The library is broken up into several components. From import, you have
the Attention, the Local, the Glimpses, and the Loss library.

## Attention

The attention library contains the majority of the interesting components.
The items here are layers which impliment a variety of attention and feedforward
mechanisms suitable for some kickass transformers. Notably, every layer possesses
three useful properties.

First, they all possess an 'ensembles' option on initialization, which 
sets the number of parallel layers to setup. This is optional, but quite useful. Ensemble layers are processed completely
in parallel, and must be used by having a tensor of the shape (..., ensemble, words, embeddings), 
vs the standard shape of (..., words, embeddings). It should be noted that if ensembles is not defined,
the system expects the latter shape

Second, each and every layer is torchscript compatible. This is 
required for serious work such as saving to ONNX format, or even 
compiling CUDA with custom kernels. It means you can use torch.jit.script
with little worry.

Third, with the exception of Multiheaded Attention,
every layer listed below impliments a variation of 
transformer existing in an O space of less than O(N^2) with
respect to words provided. It should be noted that parameter
usage is frequently moderately higher, and signicantly higher
if a naive ensemble is used.

As of 6/14/2022, the layers available are:

* FeedForward: 
* MultiHeadedAttention (MHA)
* Parameter Injection Memory Unit (PIMU)
* Parameter Injection Summary Unit (PISU)
* Local Context Self Attention (LCSA) (banded self attention)
* Ensemble Exchange Self Attention (EESA)
* Global-Local Self Attention (GLSA)
* Global Strategic Processing Unit (GSPU)

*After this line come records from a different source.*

{"compound": "MnB3O6", "space_group": "No. 72", "method": "PBE+U", "ΔH_f [eV per atom]": -2.5}
{"compound": "TiMoN2", "space_group": "R-3m", "system": "at 6 GPa", "method": "PET-OMAD-S (machine-learned potential)", "V/N [Å3/atom]": 9}
{"compound": "Ti2HfBa3O9", "space_group": "No. 35", "method": "PBEsol", "V/N [Å3/atom]": 13}
{"compound": "TiMg", "space_group": "R-3m", "method": "LDA", "remark": "doubtful", "D(E) averaged from about 0.2 eV below to about 0.2 eV above E_F [states/eV per atom]": 0.694}
{"compound": "KYPt2As2", "space_group": "Pmm2", "method": "PET-MAD-S 1.6 (machine-learned potential)", "remark": "without LO-TO splitting", "highest optical phonon frequency at Γ [cm⁻¹]": 243}
{"compound": "FeB2", "space_group": "No. 62", "system": "(010) in-plane biaxial strain of +2%", "method": "GW (G0W0@PBE)", "calculated lowest direct bandgap [eV]": 0.644}
{"compound": "CoAl", "space_group": "P213", "system": "+4.5% biaxial strain in the (111) plane", "method": "PET-MAD-S 1.6 (machine-learned potential)", "total energy per atom referenced to zero strain [meV atom⁻¹]": 44.21, "mean in-plane stress (negative in compression) [GPa]": 12.48}
{"compound": "L12 AlNi3", "method": "EAM (force field)", "V/N [Å3/atom]": 12}
{"compound": "CsCl-type CaHg", "space_group": "Pm-3m", "method": "PBEsol", "V/N [Å3/atom]": 26}
{"compound": "TiLaAsO6", "space_group": "No. 149", "method": "PBE", "static ε_r": 24}
{"compound": "Al2LuYO6", "space_group": "No. 121", "method": "revPBE", "calculated lowest direct bandgap [eV]": 3.912}
{"compound": "delta-CuTi", "space_group": "No. 123", "system": "uniaxially strained by +3.6% along [100]", "method": "r2SCAN", "mean Fermi speed [10⁵ m/s]": 4.362, "total energy per atom referenced to zero strain [meV atom⁻¹]": -3.238, "axial stress under uniaxial loading (tensile positive) [GPa]": -0.294}
{"compound": "GaB2N2P", "space_group": "P3m1", "method": "TASK", "m_e* [mₑ]": 0.39}
{"compound": "β-Ag2Se", "system": "(001) in-plane biaxial strain of -0.75%", "method": "PET-MAD-S 1.6 (machine-learned potential)", "V/N [Å3/atom]": 20, "measured": "unstrained Ag2Se (P212121): volume = 19.86 Å³/atom (290 K, diffraction)"}
{"compound": "TaNaSO2", "space_group": "No. 123", "method": "WC", "m_e* [mₑ]": 0.27}
{"compound": "ReMoS3Te", "space_group": "No. 156", "system": "(0001) in-plane biaxial strain of -0.5%", "method": "PBE+D3(BJ)", "lattice parameter along the a axis [Å]": 3.160, "cell length c [Å]": 12.72, "crystal density [g/cm3]": 7.637, "average nearest-neighbour interatomic distance [Å]": 2.452, "minimum first-shell coordination distance d_min of Re [Å]": 2.351, "distance from Re to its farthest first-shell neighbor [Å]": 2.351}
{"compound": "AuPd", "space_group": "No. 166", "system": "(0001) in-plane biaxial strain of +2.4%", "method": "PBEsol", "V/N [Å3/atom]": 16}
{"compound": "Al8Te2Se3S3", "space_group": "Cm", "method": "PBEsol+D3(BJ)", "m_e* [mₑ]": 0.45}
{"compound": "AlScLu2O6", "space_group": "No. 123", "method": "PW91", "V/N [Å3/atom]": 11}
{"compound": "ordered Hf0.25Ti0.75O2", "space_group": "No. 71", "method": "GFN1-xTB (tight binding)", "V/N [Å3/atom]": 10}
{"compound": "NiAs-type CrSb", "space_group": "No. 194", "system": "(10-10) in-plane biaxial strain of +3.6%", "method": "PET-OMat-S (machine-learned potential)", "V/N [Å3/atom]": 21, "measured": "unstrained CrSb (P63/mmc): volume = 19.88 Å³/atom (diffraction)"}
{"compound": "AlVO3", "space_group": "No. 161", "system": "in the ferromagnetic phase", "method": "PBE+U", "magnetization M [μ_B/atom]": 0.4}
{"compound": "Rb5PH2", "space_group": "No. 123", "method": "PBE+D3(BJ)", "V/N [Å3/atom]": 37}
{"compound": "Pb3Ge3WO12", "space_group": "No. 146", "system": "(0001) in-plane biaxial strain of -2%", "method": "PBE0@PBE", "calculated lowest direct bandgap [eV]": 5.640}
{"compound": "pyrite FeS2", "space_group": "No. 205", "method": "r2SCAN", "lowest Γ-point phonon frequency excluding acoustic modes (imaginary reported as negative) [cm⁻¹]": 218.8}
{"compound": "ordered In0.5Ga0.5S0.125Se0.875", "space_group": "No. 6", "system": "uniaxially strained by -1.2% along [010]", "method": "r²SCAN+D3(BJ)", "m_e* [mₑ]": 0.15}
{"compound": "Pd2La", "space_group": "No. 191", "system": "(0001) in-plane biaxial strain of +2%", "method": "PBEsol+SOC", "D(E) averaged from about 0.2 eV below to about 0.2 eV above E_F [states/eV per atom]": 0.593, "mean Fermi speed [10⁵ m/s]": 4.112}
{"compound": "La2O3", "space_group": "P-3m1", "system": "+1.2% biaxial strain in the (10-10) plane", "method": "LDA", "cell length c [Å]": 6.021, "crystal density [g/cm3]": 6.883, "average nearest-neighbour interatomic distance [Å]": 2.394, "minimum first-shell coordination distance d_min of O [Å]": 2.336, "distance from O to its farthest first-shell neighbor [Å]": 2.713, "ε_zz (z normal to the (10-10) plane) [%]": -1.289, "measured": "unstrained La2O3 (P-3m1): density = 6.51 g/cm³ (theoretical full density); unstrained La2O3 (hexagonal, P-3m1): a = 3.937, c = 6.13 Å"}
{"compound": "RuNa2O3", "space_group": "No. 12", "method": "PBE", "V/N [Å3/atom]": 12, "measured": "RuNa2O3 (C2/c): volume = 11.30 Å³/atom (diffraction)"}
{"compound": "HfCoNiSi2", "space_group": "I-4m2", "method": "PBEsol", "electronic DOS g(E_F) [states/eV per atom]": 0.716, "spin polarization near the Fermi level [%]": 10.03, "maximum local spin moment [Bohr magnetons]": 0.293}
{"compound": "TaCa2ScO6", "space_group": "No. 25", "method": "PBEsol", "crystal density [g/cm3]": 5.119, "average nearest-neighbour interatomic distance [Å]": 2.019, "lattice parameter along the a axis [Å]": 3.962, "b [Å]": 7.984, "cell length c [Å]": 4.124, "mean Ca-site bond distance (CN = 6) [Å]": 2.523}
{"compound": "Pb2SnTi3O9", "space_group": "P4/mmm", "method": "MACE-MPA-0 (machine-learned potential)", "V/N [Å3/atom]": 12}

Their proper utilization is:

* Feedforward: Use this to make decisions.
* PIMU: Use this when dealing with tasks
which you suspect would best be approached by
subcatagorization.
* PISU: Use this if you need to create a fixed shape
tensor output summarizing global trends in an order
independent manner.
* LCSA: Use this to capture order based contextual information
among nearby tensors. This is a banded attention.
* EESA: Use this only when processing an ensemble tensor. It allows
the exchange of data from lower level ensembles to higher level ones, but not vice versa.
* GSPU: Use this, with an internal transformer stack, when the model really
needs to be able to reason about the big picture.

## Linear

Linear is a core layer, and a rebuild of torch's
linear layer in an ensemble capable format. See the 
class for details

## Glimpses

The Glimpses package contains a few functions which
are useful for dealing with local operations and reshaping.

In particular, Glimpses contains an operation called "local" 
which is capable of returning a view of a tensor which is 
exactly the same as would be seen from a convolution kernel.

## Loss

Loss contains some experimental loss functions which may
be useful on an ensemble of outputs.